Two hopefuls with local ties get their shot

June 11, 2011|By Jialu Chen, Globe Staff

There is a role on the Emmy Award-winning television show “Glee’’ that has yet to be written. Over the past year, Robert Ulrich, the show’s casting director, auditioned 34,000 people for this unwritten role. Some were professionals whose agents set up interviews. Some came in the form of open casting calls in Dallas and Chicago. But most auditioned by uploading videos to MySpace — videos that look as if they were captured by the built-in camera of a laptop perched in the living room. Over a six-week period, Ulrich watched them all.

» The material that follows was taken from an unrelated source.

CH3CeO7Cr (P4_3) / ML-r²SCAN+U / CB1–CB2 separation within the CBM spin channel: 0.00 eV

# Properties predicted by machine learning for real and hypothetical materials

We ran ML-G0W0 with spin-orbit coupling on WSnO5 in P4/n, No. 85 and found that its predicted bandgap is 4.79 eV. When a-As30Si16Te54 is calculated with an ML model of a learned potential, the density is 4.79 g/cc. When amorphous Sn21Ge23Si8La48 alloy is calculated with ML-r2SCAN with HSE06's shift (remark: a learned potential made the glass; this method failed a lab check), the predicted optical gap E_opt from Tauc extrapolation is 1.77 eV. When amorphous SiO2/HfO2 with an oxide layer of 75% Ta and 25% Ra is calculated with ML-r2SCAN meta-GGA (remark: a learned potential made the glass; this method failed a lab check; the HfO2 is largely crystalline), the threshold voltage shift ΔVth is -0.555 V. We ran ML-r2SCAN meta-GGA on Rb3YAu3C2O11 in P2_12_12, No. 18 and found that its high-frequency dielectric constant is 3.66. When SrZr2ScPtRh3 in Cmm2, No. 35 is calculated with ML-r2SCAN meta-GGA, the predicted bandgap is 0.00 eV. When La2AuSn2 in C2/m, No. 12 is calculated with ML-r2SCAN meta-GGA, the G is 34.5 GPa. We ran ML-r2SCAN meta-GGA on amorphous 80.9SiO2–15.6La2O3–3.5TiO2 (mol%) (remark: a learned potential made the glass) and found that its formation energy is -3.15 eV atom⁻¹. We ran ML-r2SCAN meta-GGA on a-Ge0.73Mg0.27O0.957N0.515 (remark: a learned potential made the glass) and found that its predicted gap with tail states is 2.67 eV. When the Tb2Mn9Al12Fe3(104) surface in I4/mmm, No. 139 is calculated with ML-r2SCAN meta-GGA, the E_surf is 1.71 J m-2. When a-Si18Se13Te69 is calculated with ML-r2SCAN+D3 (remark: a learned potential made the glass), the predicted electronic band gap ignoring tail states is 1.16 eV. When Sc3Zn2In3 in Immm, No. 71 is calculated with ML-r2SCAN meta-GGA, the predicted bandgap is 0.00 eV. We ran ML-r2SCAN meta-GGA on the Mn2Si(210) surface in Pnma, No. 62 and found that its work function Φ is 4.51 eV. When amorphous 23.5Al2O3–28.4ZnO–28.4SnO2–19.8SiO2 (mol%) is calculated with ML-r2SCAN meta-GGA (remark: a learned potential made the glass), the ε(0) is 10.1. We ran ML-r2SCAN meta-GGA on a-Si0.88Ti0.12O1.381N0.413 (remark: a learned potential made the glass) and found that its formation energy is -2.42 eV atom⁻¹. We ran ML-r2SCAN meta-GGA on Sr10V6O25 in P-6 and found that its predicted bandgap is 2.47 eV.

This is not how Ulrich usually casts his productions. He generally considers only a few hundred people, and he’s unaccustomed to auditioning so many amateurs. But this is no typical role. This character will not spring from the mind of “Glee’’ creator Ryan Murphy. Instead, the role will be inspired by the compelling personality of one of the hopefuls who auditioned. Murphy is looking for a muse.

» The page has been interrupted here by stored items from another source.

Estimates, from a fitted model

# ML-estimated lattice constant a [Å]; ML-estimated hardness [GPa]; ML-estimated formation enthalpy [eV/atom]
BiBr6K3 [Fm-3m, cubic] is 11.1 0.42 -1.47
Cd2.11Ag1.89 [Fm-3m, cubic] is 3.67 0.72 -0.08
LaTeF [P4/nmm] is 4.33 3.4 -2.98
Ca3TiMn2As6Se2O20 [P-3c1] is 9.4 4.7 -2.03
Al2Bi2Cd2Cl8S3 [P6_3/m, hexagonal] is 9.8 1.2 -1.23
B2Pb2Se5 [P4_12_12, tetragonal] is 8.5 1.8 -0.34
Ca0.17Sr0.83WO4 [I41/a] is 5.50 4.0 -2.78
Ba3Sb [P6_3cm, hexagonal] is 7.6 1.1 -0.73
Co2.31Sc0.69SbO6 [R3] is 5.69 9 -1.92
Mn2O6W [P4_2/mnm, tetragonal] is 4.83 9 -2.08
CaFeGe [P4/nmm, tetragonal] is 4.15 4.9 -0.41
Ca6IrO8 [I4/mmm, tetragonal] is 8.8 9 -2.82
SrZrSi3O9 [P-6c2] is 7.4 9 -3.35
InN3Ti4 [P6_3/mmc, hexagonal] is 3.01 2.9 -1.51
Hf2V3Zn [Fd-3m] is 6.7 6.3 -0.15
Ca0.3Sr0.7Ni1.91As2 [I4/mmm] is 4.11 3.8 -0.69
SmNi3C [Pm-3m] is 4.12 5.6 -0.38
La0.55Pb0.45MnO3 [R-3c, rhombohedral] is 5.20 8 -2.38
N12Ni8Sb7Tm21 [Fm-3m, cubic] is 6.01 7.2 -1.39
Gd0.63Yb0.099Lu0.001Er0.02Sc0.25VO4 [I41/amd] is 7.4 6.4 -3.12
Ca2ClH3 [P-3m1, trigonal] is 3.85 3.0 -1.17
Cl10FeLa6 [P4_1, tetragonal] is 10.7 2.2 -2.27
CDyRh2Si2 [I4/mmm, tetragonal] is 3.95 7.6 -0.76
Cd0.98Ba0.02Sb2O6 [P-31m, trigonal] is 5.26 4.7 -1.63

This summer, “The Glee Project,’’ a new series premiering tomorrow night at 9 on Oxygen, will follow the singers, dancers, and actors who made it to the final 12. The winner will guest star in seven episodes of “Glee.’’

Two of these finalists have local ties. The first, Alex Newell, was born in Salem, and grew up in Lynn. A senior at Bishop Fenwick High School in Peabody, Newell is a member of the student council and the drama board. He also designs costumes for school plays, which he says he “lives for.’’ Before learning he was a finalist for “The Glee Project,’’ Newell had been in every single school play since his freshman year.

“I walk around school like I own the place,’’ he says about his experience at Bishop Fenwick. With his high, lilting voice and trademark plaid scarves (which he owns by the drawer-ful), he already seems like a character.

But in his audition video for “The Glee Project’’ — in which he sings “And I Am Telling You I’m Not Going’’ from the soundtrack to “Dreamgirls’’ — he comes off a little bit diva and a little bit desperate. He wears a black polo and khakis, his school uniform; sans scarf, he seems vulnerable. He belts as if his voice were a life preserver. But then he reaches a more delicate part of the song. Suddenly, his hand arches up gracefully, and his voice softens without losing any of its force. In this moment, you can glimpse the reason Ulrich says Newell has “one of the most impressive voices I’ve ever heard.’’ He sounds natural singing a song written for a woman, his voice transcending gender.